Q.3     In figure , $\angle B\, < \angle A\,and\,\angle C < \angle D.$ Show that AD < BC.

Since $\angle B\, < \angle A\,and\,\angle C < \angle D$  (Given)
Therefore AO < BO ..................(1)
and OD < OC.......................(2)
[Since side opp. to greater angle is larger]

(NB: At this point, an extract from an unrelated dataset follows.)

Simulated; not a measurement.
{"material": "amorphous Hf₀.₈Al₀.₂O₁.₉ on Si₃Ge", "family": "amorphous insulators on silicon, germanium and other cubic channels", "design": {"channel": "Si3Ge", "host": "Hf", "guest": "Al", "share": 0.2, "nitrogen": 0}, "what": "one cell of amorphous Hf₀.₈Al₀.₂O₁.₉", "formula": "Al8Hf32O76", "method": "Quenched from the melt with the learned potential PET-MAD, which also gave the vibrations, and relaxed with its cell in r²SCAN (our DFT code). The gap with vibrations is from one snapshot, so its difference from the gap at rest is noisy. A gap is at Γ. It passes over one filled level for every 20 anions, and up to as many empty ones that are spread over fewer than ten atoms. The optical permittivity is from r²SCAN in VASP.", "check_against_measurements": {"summary": "This method failed its check, against internal photoemission from one group on 12 channels and photoemission from seven groups on silicon. Between channels, a change in the insulator's conduction edge over the channel's valence edge was 0.68 eV off (root mean square), where 0.5 was allowed and predicting no change gives 0.70. A change of insulator was 0.69 eV off for electrons, against 0.64, and 0.87 for holes, against 0.92. Without silica, both were about twice as far off as predicting no change. Against internal photoemission, the conduction edges of insulators other than silica lay 0.5 eV too low on silicon, on average, and 0.5 eV too high on germanium. Barriers for holes were 0.7 eV too high on average, and Al₂O₃'s and HfO₂'s on silicon 0.9 to 2.3 eV too high. Nine of the alloy channels weren't compared, SiGe among them. The channel's gap, which the barrier for electrons subtracts, is unchecked, as are the density, the permittivity and the bonds.", "properties": {}}, "caveats": ["By our own rule, a cell is partly crystallised if its cations' strongest Bragg peak is over half a perfect crystal's. Glassy ones have 0.15 to 0.4 of it, and some lie between.", "The hybrid's gaps of these glasses can miss those of real films by about 2 eV either way. Silica's is 9.9 eV against a measured 8.9 (Afanas'ev and Stesmans, 2000)."], "quench_ps": 13.8, "partly_crystallised": false, "density_g_cm3": 7.706, "optical_permittivity_zz": 3.814, "gap_ev": {"r2scan": 4.572, "hse06": 5.661, "dielectric_dependent_pbe0": 6.54, "dielectric_dependent_pbe0_with_vibrations": 6.411}, "cations": {"Al": {"anions_around": 4.0, "median_bond_angstrom": 1.783}, "Hf": {"anions_around": 6.156, "median_bond_angstrom": 2.097}}, "largest_force_left_ev_angstrom": 0.04, "structure_from_learned_potential": {"lattice_angstrom": [[11.543, 0.0, 0.0], [0.0, 11.543, 0.0], [0.0, 0.0, 11.543]], "sites_fractional": [["O", 0.6176, 0.1752, 0.3747], ["O", 0.8374, 0.0589, 0.441], ["O", 0.9571, 0.6347, 0.5778], ["O", 0.2634, 0.3309, 0.5524], ["Hf", 0.3152, 0.4878, 0.4803], ["Hf", 0.1702, 0.937, 0.5216], ["Al", 0.6304, 0.6424, 0.9143], ["Hf", 0.8222, 0.2771, 0.1111], ["O", 0.2165, 0.5628, 0.0105], ["O", 0.9041, 0.4398, 0.1598], ["O", 0.9949, 0.9082, 0.4807], ["Hf", 0.5058, 0.8924, 0.9136], ["O", 0.8452, 0.4313, 0.6891], ["O", 0.12, 0.4702, 0.217], ["Al", 0.7673, 0.152, 0.3431], ["Hf", 0.8792, 0.9093, 0.3426], ["Al", 0.696, 0.6835, 0.4464], ["O", 0.0713, 0.3265, 0.7838], ["O", 0.3103, 0.3764, 0.8276], ["Hf", 0.0743, 0.1657, 0.7361], ["O", 0.6245, 0.8835, 0.1734], ["Hf", 0.2086, 0.9821, 0.9714], ["O", 0.47, 0.7915, 0.0525], ["Hf", 0.3226, 0.2375, 0.9463], ["O", 0.0267, 0.6685, 0.3362], ["O", 0.8015, 0.9329, 0.6958], ["Hf", 0.4874, 0.5772, 0.2799], ["O", 0.6484, 0.6669, 0.295], ["O", 0.3987, 0.5781, 0.1285], ["O", 0.4622, 0.9434, 0.3784], ["O", 0.2337, 0.8119, 0.4131], ["O", 0.3446, 0.4511, 0.3066], ["O", 0.6983, 0.6491, 0.0577], ["Hf", 0.3826, 0.6167, 0.7659], ["O", 0.7597, 0.584, 0.8636], ["O", 0.385, 0.4924, 0.6448], ["O", 0.7705, 0.1665, 0.7633], ["O", 0.2898, 0.8964, 0.1151], ["O", 0.4283, 0.1965, 0.8005], ["Hf", 0.5005, 0.0813, 0.4703], ["Hf", 0.6395, 0.8396, 0.6686], ["Hf", 0.3527, 0.0371, 0.7347], ["O", 0.4248, 0.7491, 0.2854], ["Hf", 0.782, 0.0846, 0.6026], ["O", 0.9397, 0.1876, 0.6273], ["O", 0.9819, 0.4405, 0.4302], ["O", 0.8108, 0.7896, 0.4479], ["O", 0.9788, 0.5253, 0.8849], ["Hf", 0.6698, 0.0461, 0.1102], ["O", 0.1799, 0.043, 0.3692], ["Hf", 0.2758, 0.4466, 0.1349], ["Hf", 0.5016, 0.2503, 0.2298], ["Hf", 0.8258, 0.0303, 0.8766], ["O", 0.9658, 0.6577, 0.0865], ["O", 0.1258, 0.8119, 0.9702], ["O", 0.5235, 0.3441, 0.5512], ["O", 0.199, 0.5974, 0.7754], ["O", 0.8111, 0.1268, 0.0179], ["Hf", 0.8529, 0.5352, 0.0098], ["Al", 0.0338, 0.5761, 0.4628], ["O", 0.4099, 0.7302, 0.6439], ["Hf", 0.975, 0.8399, 0.0752], ["O", 0.7881, 0.3785, 0.9836], ["Hf", 0.3999, 0.3174, 0.6726], ["O", 0.8574, 0.8859, 0.9688], ["O", 0.7435, 0.2561, 0.5552], ["O", 0.3832, 0.0173, 0.9267], ["O", 0.5059, 0.5705, 0.8734], ["Hf", 0.1155, 0.0981, 0.2015], ["O", 0.0571, 0.0022, 0.0643], ["O", 0.1725, 0.1021, 0.5992], ["O", 0.4388, 0.6072, 0.444], ["Hf", 0.926, 0.8018, 0.61], ["Hf", 0.4103, 0.7874, 0.4755], ["O", 0.193, 0.3445, 0.0106], ["O", 0.2395, 0.127, 0.0869], ["Al", 0.8335, 0.2882, 0.6805], ["O", 0.1102, 0.8169, 0.6323], ["O", 0.6122, 0.7741, 0.8338], ["O", 0.6428, 0.992, 0.9455], ["O", 0.8194, 0.2897, 0.3109], ["Hf", 0.147, 0.4536, 0.874], ["Al", 0.0582, 0.6061, 0.1941], ["Hf", 0.8772, 0.5854, 0.7392], ["Al", 0.1308, 0.7837, 0.3078], ["Hf", 0.9983, 0.3561, 0.2889], ["Hf", 0.1454, 0.7662, 0.7971], ["O", 0.6993, 0.5357, 0.4798], ["O", 0.8392, 0.8098, 0.2008], ["O", 0.6258, 0.0113, 0.5709], ["O", 0.9858, 0.0534, 0.827], ["Hf", 0.3022, 0.7174, 0.0535], ["O", 0.9703, 0.7439, 0.7785], ["O", 0.1448, 0.2564, 0.3212], ["Hf", 0.2418, 0.1915, 0.4472], ["O", 0.5015, 0.0731, 0.1667], ["O", 0.038, 0.8991, 0.2534], ["O", 0.3418, 0.9388, 0.5693], ["O", 0.4018, 0.3133, 0.0999], ["O", 0.181, 0.5774, 0.4909], ["Al", 0.7013, 0.7486, 0.1749], ["O", 0.3923, 0.1507, 0.5896], ["O", 0.7655, 0.7146, 0.6602], ["O", 0.2131, 0.1365, 0.8522], ["O", 0.4967, 0.9386, 0.7426], ["Hf", 0.4472, 0.9006, 0.2025], ["O", 0.9836, 0.2081, 0.1742], ["O", 0.3923, 0.1883, 0.3595], ["Hf", 0.6588, 0.3763, 0.4544], ["O", 0.329, 0.7517, 0.8815], ["O", 0.5696, 0.4042, 0.2984], ["O", 0.5893, 0.7777, 0.5124], ["O", 0.1763, 0.7071, 0.1853], ["O", 0.6571, 0.2249, 0.1476], ["O", 0.7915, 0.0408, 0.2388], ["O", 0.2187, 0.9308, 0.7927]]}, "structure_after_r2scan": {"lattice_angstrom": [[11.573, 0.029, 0.006], [0.029, 11.639, 0.123], [0.006, 0.123, 11.429]], "sites_fractional": [["O", 0.6147, 0.1706, 0.3782], ["O", 0.8442, 0.0642, 0.4396], ["O", 0.956, 0.6354, 0.5763], ["O", 0.2689, 0.3275, 0.5516], ["Hf", 0.313, 0.4875, 0.4815], ["Hf", 0.1718, 0.9378, 0.5216], ["Al", 0.6305, 0.645, 0.9131], ["Hf", 0.821, 0.2797, 0.1131], ["O", 0.2104, 0.5609, 0.0156], ["O", 0.9113, 0.4379, 0.157], ["O", 0.997, 0.9063, 0.479], ["Hf", 0.5177, 0.899, 0.9132], ["O", 0.8478, 0.4305, 0.6894], ["O", 0.1211, 0.4713, 0.2231], ["Al", 0.7636, 0.1529, 0.3427], ["Hf", 0.8779, 0.9119, 0.3435], ["Al", 0.6924, 0.687, 0.4497], ["O", 0.0711, 0.3256, 0.7866], ["O", 0.3093, 0.3763, 0.8299], ["Hf", 0.0791, 0.1685, 0.7362], ["O", 0.6222, 0.8843, 0.1561], ["Hf", 0.207, 0.9815, 0.9696], ["O", 0.4656, 0.7922, 0.0442], ["Hf", 0.3223, 0.2387, 0.95], ["O", 0.0229, 0.6655, 0.3357], ["O", 0.8102, 0.9362, 0.6958], ["Hf", 0.4875, 0.5762, 0.2787], ["O", 0.6445, 0.6741, 0.2967], ["O", 0.398, 0.5744, 0.1272], ["O", 0.4702, 0.9346, 0.3713], ["O", 0.2311, 0.8116, 0.4139], ["O", 0.3474, 0.4478, 0.3091], ["O", 0.697, 0.6514, 0.0587], ["Hf", 0.3741, 0.6128, 0.7633], ["O", 0.7587, 0.585, 0.8633], ["O", 0.3842, 0.4893, 0.6449], ["O", 0.7775, 0.1689, 0.7603], ["O", 0.2874, 0.8942, 0.1136], ["O", 0.4305, 0.196, 0.807], ["Hf", 0.4964, 0.0684, 0.4715], ["Hf", 0.6489, 0.8436, 0.6689], ["Hf", 0.3545, 0.0381, 0.7372], ["O", 0.4201, 0.7466, 0.2766], ["Hf", 0.7849, 0.0872, 0.6002], ["O", 0.947, 0.1881, 0.6236], ["O", 0.9774, 0.4361, 0.4318], ["O", 0.8031, 0.797, 0.4506], ["O", 0.9755, 0.5202, 0.8891], ["Hf", 0.6691, 0.0508, 0.1072], ["O", 0.1768, 0.0448, 0.3699], ["Hf", 0.275, 0.4439, 0.1383], ["Hf", 0.5034, 0.2489, 0.233], ["Hf", 0.8314, 0.0369, 0.8782], ["O", 0.9627, 0.6594, 0.0874], ["O", 0.1212, 0.8158, 0.9687], ["O", 0.5293, 0.3495, 0.5542], ["O", 0.1912, 0.5919, 0.7741], ["O", 0.8138, 0.1323, 0.0191], ["Hf", 0.8499, 0.5379, 0.0134], ["Al", 0.0288, 0.5709, 0.4625], ["O", 0.377, 0.7277, 0.6369], ["Hf", 0.9747, 0.8408, 0.0771], ["O", 0.7751, 0.3867, 0.9926], ["Hf", 0.4059, 0.3162, 0.6742], ["O", 0.857, 0.8908, 0.9706], ["O", 0.7494, 0.2581, 0.5511], ["O", 0.3842, 0.0086, 0.9258], ["O", 0.5062, 0.5795, 0.8667], ["Hf", 0.1149, 0.0974, 0.2009], ["O", 0.0569, 0.0026, 0.0664], ["O", 0.1791, 0.1001, 0.6013], ["O", 0.4356, 0.6069, 0.4416], ["Hf", 0.9287, 0.8011, 0.612], ["Hf", 0.407, 0.7844, 0.4706], ["O", 0.1917, 0.343, 0.016], ["O", 0.2399, 0.1251, 0.0858], ["Al", 0.8418, 0.2889, 0.6748], ["O", 0.1096, 0.8206, 0.635], ["O", 0.6213, 0.7797, 0.8358], ["O", 0.6474, 0.0055, 0.9377], ["O", 0.8164, 0.2901, 0.3083], ["Hf", 0.1439, 0.4523, 0.8772], ["Al", 0.0584, 0.6053, 0.1929], ["Hf", 0.8779, 0.5829, 0.7403], ["Al", 0.1265, 0.7802, 0.3108], ["Hf", 0.0005, 0.3543, 0.2902], ["Hf", 0.1469, 0.7641, 0.7985], ["O", 0.6996, 0.539, 0.4793], ["O", 0.8367, 0.8125, 0.2028], ["O", 0.6319, 0.0087, 0.5689], ["O", 0.9929, 0.0584, 0.8326], ["Hf", 0.3013, 0.7146, 0.0553], ["O", 0.9719, 0.738, 0.78], ["O", 0.1499, 0.2588, 0.3205], ["Hf", 0.2445, 0.1906, 0.4476], ["O", 0.5013, 0.0742, 0.1637], ["O", 0.0359, 0.8961, 0.2546], ["O", 0.3494, 0.948, 0.5559], ["O", 0.4016, 0.3118, 0.1024], ["O", 0.1759, 0.5712, 0.4894], ["Al", 0.701, 0.7521, 0.1732], ["O", 0.4016, 0.1516, 0.5937], ["O", 0.7689, 0.7167, 0.6619], ["O", 0.2185, 0.1351, 0.8513], ["O", 0.4968, 0.9345, 0.7398], ["Hf", 0.4463, 0.9, 0.1953], ["O", 0.9837, 0.2073, 0.1786], ["O", 0.3932, 0.1797, 0.3597], ["Hf", 0.6624, 0.3805, 0.4541], ["O", 0.3154, 0.7382, 0.8812], ["O", 0.5716, 0.4049, 0.2979], ["O", 0.5829, 0.7715, 0.5237], ["O", 0.1735, 0.7075, 0.1865], ["O", 0.6574, 0.225, 0.1503], ["O", 0.7832, 0.0391, 0.2419], ["O", 0.2223, 0.9295, 0.791]]}, "run_times": ["r²SCAN and HSE06 on the channel's crystal in our DFT code (8 atoms): 120 s on 16 vCPUs (Intel Xeon).", "melt, quench and vibrations of the glass with PET-MAD, 6 runs (116 atoms): 1,861 to 2,797 s each on 4 vCPUs (AMD EPYC).", "r²SCAN relaxation of the glass in our DFT code, 6 runs (116 atoms): 190 to 754 s each on 16 vCPUs (AMD EPYC, Intel Xeon).", "levels of the glass in our DFT code, once with HSE06 and twice with dielectric-dependent PBE0, 6 runs (116 atoms): 586 to 992 s each on 16 vCPUs (AMD EPYC, Intel Xeon).", "melt and quench of the insulator on the channel with PET-MAD, 10 runs (220 atoms): 552 to 1,518 s each on 16 vCPUs (AMD EPYC, Intel Xeon).", "r²SCAN relaxation of the stack in our DFT code, 10 runs (220 atoms): 154 to 469 s each on 16 vCPUs (AMD EPYC, Intel Xeon)."]}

Adding  (1) and (2) , we get
AO + OD < BO + OC
$\Rightarrow$ AD < BC.

Q.4     AB and CD are respectively the smallest and longest sides of a quadrilateral ABCD (see figure). Show that $\angle A\, > \angle C\,and\,\angle B > \angle D$

ABCD is a quadrilateral such that AB is its smallest side and CD is its largest side.
Join AC and BD. Since AB is the smallest side of quadrilateral ABCD.
Therefore , in $\Delta$ ABC, we have
BC > AB
$\Rightarrow$     $\angle 8\, > \;\angle 3$ ... (1)
[Since angle opp. to longer side is greater]
Since CD is the longest side of quadrilateral ABCD.
Now , in  $\Delta$ ACD, we have
$\Rightarrow$       $\angle 7 > \angle 4$ ... (2)
[Since angle opp. to longer side is greater]
Adding (1) and (2), we get
$\angle 8 + \angle 7 > \angle 3 + \angle 4$
$\Rightarrow$      $\angle A > \angle C$

Again , in $\Delta$ ABD , we have
AD > AB [Since AB is the shortest side]
$\Rightarrow$     $\angle 1 > \angle 6$ ... (3)
In $\Delta$ BCD, we have
CD > BC [Since CD is the longest side]
$\Rightarrow$       $\angle 2 > \angle 5$ ... (4)
Adding (3) and (4), we get
$\angle 1 + \angle 2 > \angle 5 + \angle 6$
$\Rightarrow$ $\angle B > \angle D$
Thus , $\angle A > \angle C\,\,and\,\,\angle B > \angle D$

Q.5      In figure PR > PQ and PS bisects $\angle QPR$. Prove that $\angle PSR > \angle PSQ$

In $\Delta$ PQR ,  we have
PR > PQ [Given]
$\Rightarrow$      $\angle PQR > \angle PRQ$  [Since angle opp. to larger  side is greater] $\Rightarrow$  $\angle PQR + \angle 1 > \angle PRQ + \angle 1$    [Adding $\angle 1$ on both sides]
$\Rightarrow$ $\angle PQR + \angle 1 > \angle PRQ + \angle 2$    [Since PS is the bisector of $\angle P$ since $\angle 1 = \angle 2$]
Now , in $\Delta s\,$ PQS and PSR ,we have
$\angle PQS + \angle 1 + \angle PSQ =$ 180º
and  $\angle PRS + \angle 2 + \angle PSR =$ 180º

$\Rightarrow$  $\angle PQS + \angle 1 = {180^o} - \angle PSQ$
and  $\angle PRS + \angle 2 = {180^o} - \angle PSR$

Therefore 180º – $\angle PSQ > {180^o} - \angle PSR$                  [From (1)]
$\Rightarrow$  $- \angle PSQ > - \angle PSR$
$\Rightarrow$  $\angle PSQ < \angle PSR$ i.e. $\angle PSR > \angle PSQ$

Q.6    Show that of all line segments drawn from a given point not on it, the perpendicular line segment is the shortest.
Sol.

Let P be any point not on the straight line l. PM $\bot$ l and N is any point on l other than M.
In $\Delta$ PMN , we have
$\angle M = {90^o}$
$\Rightarrow$ $\angle N < {90^o}$ [Since $\angle M = {90^o}$ $\Rightarrow$$\angle MPN + \angle PNM = {90^o}$$\Rightarrow$    $\angle P + \angle N = {90^o} \Rightarrow \angle N < {90^o}]$
$\Rightarrow$    $\angle N\, < \angle M$
$\Rightarrow$    PM <  PN                   [Since side opp. to greater angle is larger]
Hence, PM is the shortest of all line segments from P to AB.